Agronomy and Horticulture, Department of

 

Document Type

Article

Date of this Version

9-1961

Comments

Published in Botanical Gazette, Vol. 123, No. 1 (Sep., 1961), pp. 16-28. Copyright 1961 The University of Chicago Press. Used by permission.

Abstract

This study treats of our midcontinental soils and of the wonderful network of roots within them of a vegetation which has clothed them for untold centuries. This vegetation has almost vanished so great has been the toll of the tractor-drawn plow, over- grazing and trampling, injudicious use of poisonous sprays, building of highways, and other causes. Virgin prairie and undisturbed soil occur in quantity only in areas where limestone underlies a shallow soil and prevents plowing or in sand so unstable that destroying the vegetation with its binding roots is almost synonymous with losing the soil. The many thousands of acres of Flint Hills in east-central Kansas and the 18,000 square miles of Sand Hills in Nebraska are examples.
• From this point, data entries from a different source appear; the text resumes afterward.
Q: What does rVV10 give for GaMgPd₂ (Fm-3m)?
A: The energy of formation is -0.66 eV/atom.

Q: What does GGA-PBEsol give for silver aluminum disulfide (P4₂/m)?
A: The volume is 26.2 Å³/atom.
Experiment gives AgAlS2 (P3m1) a volume of 18.14 Å³/atom (diffraction).

Task: estimate the EAM (force field) result for Cu₂Pd₅Pt (I4/mmm).
Answer: shear modulus (Hill average) 53.09 GPa, Young's modulus (Hill average) 144.4 GPa, highest zone-centre vibration of the computed cell 225.9 cm⁻¹, energy of mixing from Pt3Cu and Pd3Cu in the P4/mmm structure 19.33 meV/atom, Poisson's ratio (Hill average) 0.360 and longitudinal speed of sound in a polycrystal 4.388 km/s

Task: estimate the PET-OMAD-S (machine-learned potential) result for AlAs₃Ga₃P (R3m) (remark: without LO-TO splitting).
Answer: top optical phonon 368 cm-1

Task: estimate the vdW-DF-C09 result for zirconium disulphide (R-3m) (at 2 GPa).
Answer: volume 21.3 Å³/atom

Task: estimate the r²SCAN result for GaBiO4 (Cmmm) (+2.25% shear strain between [100] and [001]).
Answer: mean distance to the nearest neighbour 1.993 Å, shortest distance from Ga to its first shell of neighbours 1.970 Å and longest distance from Ga to its first shell of neighbours 2.035 Å

Task: estimate the LDA result for MoS₄Zr (Pmmn) ([100] axis strained uniaxially by +3.6%).
Answer: density of states within about 0.4 eV of the Fermi level 0.627 states/eV per atom

Task: estimate the M11-L result for AlB₄Ti (P6/mmm) (m/n superlattice, m = 1, n = 1).
Answer: theoretical band gap 0.00 eV

Q: What does GGA-PBEsol give for AgMgPtSc (F-43m)?
A: The energy of formation is -0.69 eV/atom.

Task: estimate the SevenNet-l3i5 (machine-learned potential) result for O₄Pb₃Sr (Pm-3m).
Answer: energy of formation -1.39 eV/atom

Task: estimate the LDA result for SrAl2S2Se2 (Cccm).
Answer: mean electron mass 0.56 m_e

Q: What does HSE06 give for AlAuSe₂ (R-3m)?
A: The energy of formation is -0.65 eV/atom.

Q: What does r²SCAN give for Cu₃NaO₂ (P2)?
A: The mean distance from the Na site to its 2 nearest neighbours is 2.193 Å.

Task: estimate the EAM (force field) result for AgAl₃Cu (I4mm).
Answer: bulk modulus 102 GPa

Q: What does r²SCAN give for Hg3ZnSe3Te (Pm) (remark: without LO-TO splitting)?
A: The top optical phonon is 209 cm-1.

Q: What does r²SCAN give for Al₃La₂Sn (Pmm2)?
A: The density is 5.029 g/cm³, the mean distance to the nearest neighbour is 2.839 Å, the lattice constant a is 4.488 Å, the lattice constant b is 4.500 Å, the lattice constant c is 7.806 Å and the mean distance from the Sn site to its 3 nearest neighbours is 2.661 Å.

Q: What does GGA-PBEsol give for LuNbO4 (P2/c)?
A: The static permittivity is 18.4.
Measurements on LuNbO4 (C2/c) find a static permittivity of 17.4 (ceramic, microwave frequency (GHz)).

Task: estimate the LDA result for Hg₃K₆O (C2/m) (at 2 GPa).
Answer: density of states within about 0.2 eV of the Fermi level 0.521 states/eV per atom

Task: estimate the PBEsol+U+D3(BJ)-ATM result for O₈Zn₆Zr (Fm-3m).
Answer: elastic constant C44 79.62 GPa, Poisson's ratio (Hill average) 0.314, longitudinal speed of sound in a polycrystal 6.181 km/s, transverse speed of sound in a polycrystal 3.218 km/s and elastic Debye temperature 489.3 K

Task: estimate the PET-MAD-S 1.6 (machine-learned potential) result for BaPdAlGa (R3m).
Answer: lowest optical phonon at the zone centre (negative if imaginary) 67.94 cm⁻¹

Q: What does GGA-PBEsol give for ilmenite-type zinc metatitanate?
A: The volume is 10.2 Å³/atom.

Task: estimate the GGA-PBEsol result for gamma′-tetranickel nitride ((001)-plane biaxial strain: +1.2%) (remark: without LO-TO splitting).
Answer: top optical phonon 612 cm-1

Q: What does r²SCAN+rVV10 give for NiPdAg2O4 (P2/m) (-1% biaxial strain in the (001) plane)?
A: The volume is 12.2 Å³/atom.

Task: estimate the HSE06 result for MoNb₅Sn₂ (P-4m2).
Answer: density of states within about 0.2 eV of the Fermi level 0.814 states/eV per atom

Many years of investigation have permitted thorough examination of grasslands above, in, and below the soil. Several reports have emphasized the individual root habits of grasses, grasslike plants, and forbs. This study is concerned especially with the intimate structure of the continuous network of roots of the several species which dominated and characterized the prairie over an area of thousands of square miles in the central Midwest. This root network is a permanent feature in prairie soils. Years of study have revealed that samples taken in spring, summer, or autumn are the same. The roots of the dominant grasses are long-lived; death and decay of individual roots proceed slowly as does also their replacement by new ones. Many clumps of sod or bunches of grass persist below ground for 15 years certainly and probably for 25.